SAN JOSE, Calif (Reuters) - Internal emails show that executives at tech companies such as Apple and Google believed that an agreement to refrain from poaching each other's workers would bring real financial benefits, a U.S. judge said on Thursday.
Five former employees of various tech companies have filed a civil lawsuit against Apple Inc (AAPL.O), Google Inc (GOOG.O), Intel Corp (INTC.O) and others, alleging an illegal conspiracy to eliminate competition for each other's employees.
At a hearing in San Jose, California federal court on Thursday, U.S. District Judge Lucy Koh also ordered Apple Chief Executive Tim Cook to be questioned by plaintiff attorneys for four hours.
Koh must decide whether the lawsuit can proceed as a class action, which would give the plaintiffs more leverage to extract a large settlement. Koh said that at the time the no-poaching agreements were forged, top executives felt a collective approach toward hiring was more efficient than dealing with employees individually.

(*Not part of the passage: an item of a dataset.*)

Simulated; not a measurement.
{"formula": "TlCeSn2Br8", "space_group": "P2/m", "property": "relaxed structure and formation energy", "method": {"name": "r²SCAN+U (U = 1 eV on Ce)", "program": "dft", "known_error": "On oxides and halides of Ce and uranium in our tests, it missed measured formation enthalpies by 0.04 eV per atom on average."}, "notes": ["A learned potential took the relaxation's first steps, and DFT finished it. No distortion of lower symmetry was looked for, except any that an order of spins or orbitals brings, so the crystal may be unstable against one.", "The values with spin–orbit coupling rest on a further run, with no atom moved and the spins started along c. All the others leave it out.", "The hull is built from a list of measured and predicted phases of these elements, in the same method. Most of those were relaxed by a learned potential and then loosely by DFT, which in a few left the potential's cell as it was.", "The energies of the metals with a U, and of O₂, F₂ and Cl₂, each have a shift that is fitted to measured formation enthalpies.", "A label such as Br1 counts that element's sites, in the structure's order.", "Our list of phases has no other structure of this formula, so none was compared.", "The electrons with a U may settle in several states, and this is the lowest that a search found in this cell. The moment on Ce is the spin alone, without the orbital moment, which opposes the spin and is usually larger.", "The formation energy isn't corrected for spin–orbit coupling.", "In our tests on UO₂, CeO₂ and CeF₃, the gap in r²SCAN+U was about 1 to 3 eV too narrow (against the measured gaps in Chen and Kaltsoyannis, J. Phys. Chem. C 126, 11426, 2022; Lukens et al., Chemical Science, 2023; and Itoh et al., Journal of Luminescence, 2009).", "r²SCAN+U can choose the wrong magnetic order, or give one to a crystal that really has none."], "caution": "Some of these results are doubtful; see the notes after them.", "structure": {"cell": {"a": 6.883, "b": 9.083, "c": 7.229, "beta": 90.95}, "sites": [["Tl", "1a", 0, 0, 0], ["Ce", "1b", 0, 0.5, 0], ["Sn", "2l", 0.5, 0.2443, 0.5], ["Br", "2m", 0.2708, 0, 0.6299], ["Br", "2n", 0.2412, 0.5, 0.6675], ["Br", "4o", 0.2546, 0.2727, 0.1574]], "relaxed_in": "r²SCAN+U (U = 1 eV on Ce)", "before_relaxation": {"source": "a calculated one from the Alexandria database", "space_group": "P2/m", "cell": {"a": 6.934, "b": 9.175, "c": 7.305, "beta": 90.9}, "sites": [["Tl", "1a", 0, 0, 0], ["Ce", "1b", 0, 0.5, 0], ["Sn", "2l", 0.5, 0.2455, 0.5], ["Br", "2m", 0.2749, 0, 0.633], ["Br", "2n", 0.2473, 0.5, 0.6737], ["Br", "4o", 0.2475, 0.2746, 0.1621]]}}, "values": {"formation_energy_eV_per_atom": -1.284, "energy_above_hull_meV_per_atom": 56, "band_gap_eV": 2.07, "gap_is_direct": true, "least_direct_gap_eV": 2.07, "density_g_per_cm3": 4.49, "volume_Å3_per_atom": 37.66, "magnetic_order": "ferromagnetic", "kind_of_order_is_decided_in_this_method": false, "net_moment_μB_per_formula_unit": 1.0, "band_gap_with_spin_orbit_eV": 2.01, "dimensions_of_bonding": 3, "is_polar": false, "nearest_neighbours_Å": {"Sn–Br": 2.89, "Ce–Br": 2.93, "Tl–Br": 3.23}, "neighbours": {"Tl": "6 Br (4 at 3.23 and 2 at 3.29 Å) [TlBr₆ octahedron, angles 80 to 100°]", "Ce": "6 Br (4 at 2.93 and 2 at 2.94 Å) [CeBr₆ octahedron]", "Sn": "6 Br (2 at 2.89, 2 at 2.99 and 2 at 3.18 Å) [SnBr₆ octahedron, uneven bonds, angles 80 to 97°]", "Br1": "2 Sn at 2.89 Å (100° apart) and 1 Tl at 3.29 Å", "Br2": "1 Ce at 2.94 Å and 2 Sn at 3.18 Å", "Br3": "1 Ce at 2.93 Å, 1 Sn at 2.99 Å and 1 Tl at 3.23 Å"}, "lowest_mixture_of_other_formulas": [{"formula": "SnBr2", "space_group": "Pnma", "share_of_atoms": 0.5, "formation_energy_eV_per_atom": -0.831, "structure_is_from": "the Materials Project"}, {"formula": "Tl2CeBr5", "space_group": "Pnma", "share_of_atoms": 0.333, "formation_energy_eV_per_atom": -1.652, "structure_is_from": "Alexandria"}, {"formula": "CeBr3", "space_group": "P6_3/m", "share_of_atoms": 0.167, "formation_energy_eV_per_atom": -2.246, "structure_is_from": "the Materials Project"}], "energy_above_that_mixture_meV_per_atom": 56}, "notes_on_the_results": {"notes": ["The lowest orders that were compared lie within 1 meV per magnetic atom of each other, so in this method the crystal would order only below about 10 K, if at all, unless other pairs of spins couple more strongly.", "Through its 6 Br, Tl shares edges with 2 Ce, and corners with 8 Sn. Through its 6 Br, Ce shares edges with 2 Tl, and corners with 8 Sn. Through its 6 Br, Sn shares edges with 2 Sn, and corners with 4 Tl and 4 Ce.", "The formation energy is relative to hcp Tl, Ce's fitted energy, grey Sn and solid Br₂.", "The magnetic order is undecided, since the lowest states are too close to rank with confidence.", "Occupations of the f shells' natural orbitals, out of 1 for each spin, with U = 1 eV on Ce: Ce, majority 1.00, 0.03 × 3, 0.01 × 3 and minority 0.02 × 3, 0.01 × 3, 0.00.", "The band gap is direct, at the zone-boundary point k = (0.5, 0.5, −0.5). Both edges of the gap belong to the majority spin. The valence bands are as high at the zone-boundary point k = (0, 0.5, 0.5), to within 0.01 eV. Here k is in the reciprocal axes of the conventional cell."]}, "run_times": {"relaxation_and_ground_state": ["The learned potential PET-MAD, first guess at the structure, which DFT may not use (12 atoms): 10 s on 4 vCPUs (Intel Xeon).", "r²SCAN+U single point, 14 runs: from 34 s (12 atoms, 16 k-points, spin-polarised, light settings) to 3.9 min (12 atoms, 12 k-points, spin-polarised, light settings) on 4 vCPUs (Intel Xeon), summing to 20 min.", "r²SCAN+U search for the lowest filling of the orbitals, 2 runs (12 atoms, 8 k-points, spin-polarised, light settings): 26 s to 1.9 min each on 4 vCPUs (Intel Xeon).", "r²SCAN+U relaxation, 4 runs (spin-polarised): from 1.9 min (12 atoms, 96 k-points, 2 steps) to 5.2 min (12 atoms, 24 k-points, 12 steps) on 16 vCPUs (Intel Xeon), summing to 12 min.", "r²SCAN+U single point with band energies, 3 runs (12 atoms, spin-polarised): from 23 s (16 k-points, bands at 16 k-points) to 93 s (96 k-points, bands at 44 k-points) on 16 vCPUs (Intel Xeon), summing to 2.9 min.", "r²SCAN+U+SOC single point with band energies (12 atoms, 16 k-points, bands at 16 k-points): 1.8 min on 16 vCPUs (Intel Xeon).", "Together these used 5.8 vCPU-hours."]}}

"That, I think, is the biggest problem for the defendants," said Koh, who did not identify the executives. However, Koh also closely questioned a key economic analysis commissioned by the plaintiffs, which the judge said had "holes."
Koh did not rule on the class action issue during the hearing on Thursday.
In 2010, Google, Apple, Adobe Systems Inc (ADBE.O), Intel, Intuit Inc (INTU.O) and Walt Disney Co's (DIS.N) Pixar unit agreed to a settlement of a U.S. Justice Department probe that bars them from agreeing to refrain from poaching each other's employees.
The Justice Department and California state antitrust regulators then sued eBay Inc (EBAY.O) late last year over an alleged no-poaching deal with Intuit. eBay said the government is wrong, and has not been named as a defendant in the civil lawsuit.
Plaintiff attorneys have estimated that civil damages potentially could run into hundreds of millions of dollars.
In court on Thursday, Adobe attorney Robert Mittelstaedt said the plaintiffs had no evidence that employees were actually impacted by the no-cold call deals.
"It's not in the data," Mittelstaedt said.
In 2007, Apple's Steve Jobs asked former Google Chief Executive Eric Schmidt to stop trying to recruit an Apple engineer, a transgression that threatened one junior Google employee's job, according to a court filing last year. At the time, Schmidt was an Apple board member.
Koh on Thursday criticized attorneys for the tech companies for being too slow to schedule depositions of top executives. Apple attorney George Riley attempted to spare Cook from a deposition, saying that when Cook was chief operating officer (COO) of the company before succeeding Jobs in 2011, Cook had no role in any of the no-hire agreements.
"I find it hard to believe a COO would have no say over salary and compensation for all employees," Koh responded.
Additionally, Google attorneys agreed that Schmidt, now Google's executive chairman, could be questioned by plaintiffs' lawyers on February 20. Executives from several other companies were also scheduled for depositions, including Intel chief executive Paul Otellini.